Saturday, December 17, 2011

WHAT THE OLD LADY READS



                                    WHAT THE OLD LADY READS
                                             Elinore Standard

            I rolled my eyes every time I saw my mother reading yet another Georgette Heyer Regency romance. She escaped into stories with happy endings. The rich and titled bachelor always chooses the plain (but highborn) governess. The ladies wear bonnets and never go anywhere alone. They faint and have hysterics. There is always a servant to brush their hair and serve their meals. The outside world never penetrates the drawing room. No wonder my mother devoured this stuff.
            Now I am as old, maybe older, than my mother was when she read a book a day. I find myself doing somewhat the same but so far I’ve gone for  more highbrow choices although, (true confession here) give me another five years and I’ll probably be ready for Heyer and Barbara Cartland.
            I read thrillers and noir detective novels by writers including Ken Bruen
 Ian Frazier and Denise Mina with their depressive protagonists who smoke and drink and wreck relationships.

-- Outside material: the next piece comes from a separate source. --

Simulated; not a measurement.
{"formula": "ScRh4CuAl2", "space_group": "P4/mmm", "property": "relaxed structure and formation energy", "method": {"name": "r²SCAN", "program": "dft", "known_error": "On alloys and other crystals with few anions or none in our tests, it missed measured formation enthalpies by 0.05 eV per atom and volumes by 1.5% on average. Its competing phases and elements may have used any of our builds. Put on one zero, their energies agreed within 0.13 meV per atom in nine of ten, but about one magnetic run in fifty ended in another state."}, "notes": ["A learned potential took the relaxation's first steps, and DFT finished it. No distortion of lower symmetry was looked for, except any that an order of spins or orbitals brings, so the crystal may be unstable against one.", "The hull is built from a list of measured and predicted phases of these elements, in the same method. Most of those were relaxed by a learned potential and then loosely by DFT, which in a few left the potential's cell as it was.", "In our tests the cohesive energies of 22 transition metals missed by 0.4 eV per atom on average, and a compound carries its elements' errors in proportion.", "The states at the Fermi level are averaged over about 0.1 eV.", "A label such as Al1 counts that element's sites, in the structure's order.", "The formation energy is relative to hcp Sc (ferromagnetic in r²SCAN, unlike the real metal; the moments lower that metal by about 40 meV per Sc atom), fcc Rh, fcc Cu and fcc Al.", "Our list of phases has no other structure of this formula, so none was compared."], "values": {"formation_energy_eV_per_atom": -0.89, "energy_above_hull_meV_per_atom": 12, "cohesive_energy_eV_per_atom": 5.5, "band_gap_eV": 0.0, "states_at_fermi_level_per_eV_per_atom": 0.37, "unenhanced_sommerfeld_coefficient_mJ_per_K2_per_mol_of_atoms": 0.88, "density_g_per_cm3": 8.62, "volume_Å3_per_atom": 13.82, "magnetic_order": "none", "dimensions_of_bonding": 3, "is_polar": false, "nearest_neighbours_Å": {"Rh–Al": 2.58, "Rh–Cu": 2.58, "Sc–Rh": 2.65}, "neighbours": {"Sc": "8 Rh at 2.65 Å and 6 Al (4 at 3.02 and 2 at 3.03 Å)", "Rh": "2 Cu at 2.58 Å, 4 Al (2 at 2.58 and 2 at 2.65 Å), 2 Sc at 2.65 Å and 5 Rh (1 at 2.90 and 4 at 3.02 Å)", "Cu": "8 Rh at 2.58 Å and 6 Al (4 at 3.02 and 2 at 3.03 Å)", "Al1": "8 Rh at 2.58 Å, 4 Cu at 3.02 Å and 2 Sc at 3.03 Å", "Al2": "8 Rh at 2.65 Å, 4 Sc at 3.02 Å and 2 Cu at 3.03 Å"}, "lowest_mixture_of_other_formulas": [{"formula": "Rh6CuAl5", "space_group": "Cmmm", "share_of_atoms": 0.409, "formation_energy_eV_per_atom": -1.013, "structure_is_by_analogy": true}, {"formula": "ScRh2Al", "space_group": "Fm-3m", "share_of_atoms": 0.318, "formation_energy_eV_per_atom": -1.161, "structure_is_from": "the Materials Project"}, {"formula": "ScRh3", "space_group": "Pm-3m", "share_of_atoms": 0.182, "formation_energy_eV_per_atom": -0.646, "structure_is_from": "the Materials Project"}, {"formula": "Cu", "share_of_atoms": 0.091}], "energy_above_that_mixture_meV_per_atom": 12}, "structure": {"cell": {"a": 4.273, "c": 6.055}, "sites": [["Sc", "1a", 0, 0, 0], ["Rh", "4i", 0, 0.5, 0.2602], ["Cu", "1d", 0.5, 0.5, 0.5], ["Al", "1b", 0, 0, 0.5], ["Al", "1c", 0.5, 0.5, 0]], "relaxed_in": "r²SCAN", "before_relaxation": {"source": "a calculated one from the Open Quantum Materials Database", "space_group": "P4/mmm", "cell": {"a": 4.309, "c": 6.112}, "sites": [["Sc", "1a", 0, 0, 0], ["Rh", "4i", 0, 0.5, 0.2597], ["Cu", "1d", 0.5, 0.5, 0.5], ["Al", "1b", 0, 0, 0.5], ["Al", "1c", 0.5, 0.5, 0]]}}, "notes_on_the_results": {"notes": ["No lower state came from starting with parallel spins."]}, "run_times": {"relaxation_and_ground_state": ["The learned potential PET-MAD, first guess at the structure, which DFT may not use (8 atoms): 11 s on 4 vCPUs (AMD EPYC).", "r²SCAN single point, 5 runs (8 atoms): from 7 s (256 k-points, light settings) to 13 s (768 k-points) on 4 vCPUs (AMD EPYC), summing to 52 s.", "r²SCAN relaxation (8 atoms, 360 k-points, 5 steps): 16 s on 4 vCPUs (AMD EPYC).", "r²SCAN relaxation (8 atoms, 768 k-points, 4 steps): 9 s on 16 vCPUs (AMD EPYC).", "r²SCAN single point with band energies (8 atoms, 392 k-points, bands at 193 k-points): 15 s on 4 vCPUs (AMD EPYC).", "Together these used 8.7 vCPU-minutes."]}}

I read a lot of Nordic gloom by Henning Mankell and Karen Fosum.
I escape just the way my mother did but I do it by entering the lives of
others via the memoir. I am drawn to the story of the unprotected child in “The End of the World As We Know It” by Robert Goolrick, "Don't Let's Go To the Dogs Tonight," by Alexandra Fuller, "Without a Map," by Meredith Hall and "Falling Through the Earth" by Danielle Trussoni.
            I love Before and After, the story of the life makeover.  I like to read about the life of somebody as old as I am and to savor their recollections of pre-WWII childhoods and life in the ‘50s and 60s when acquiring stuff had not yet won out over having good friends and a good time. Check Diana Athill’s “Somewhere Towards the End," written when she was almost 90.
           Mostly. I read memoirs to find out how I’m doing, to weigh my own progress through life against the experiences of others. However bad things may seem, there is always somebody who has had it worse and how comforting is that?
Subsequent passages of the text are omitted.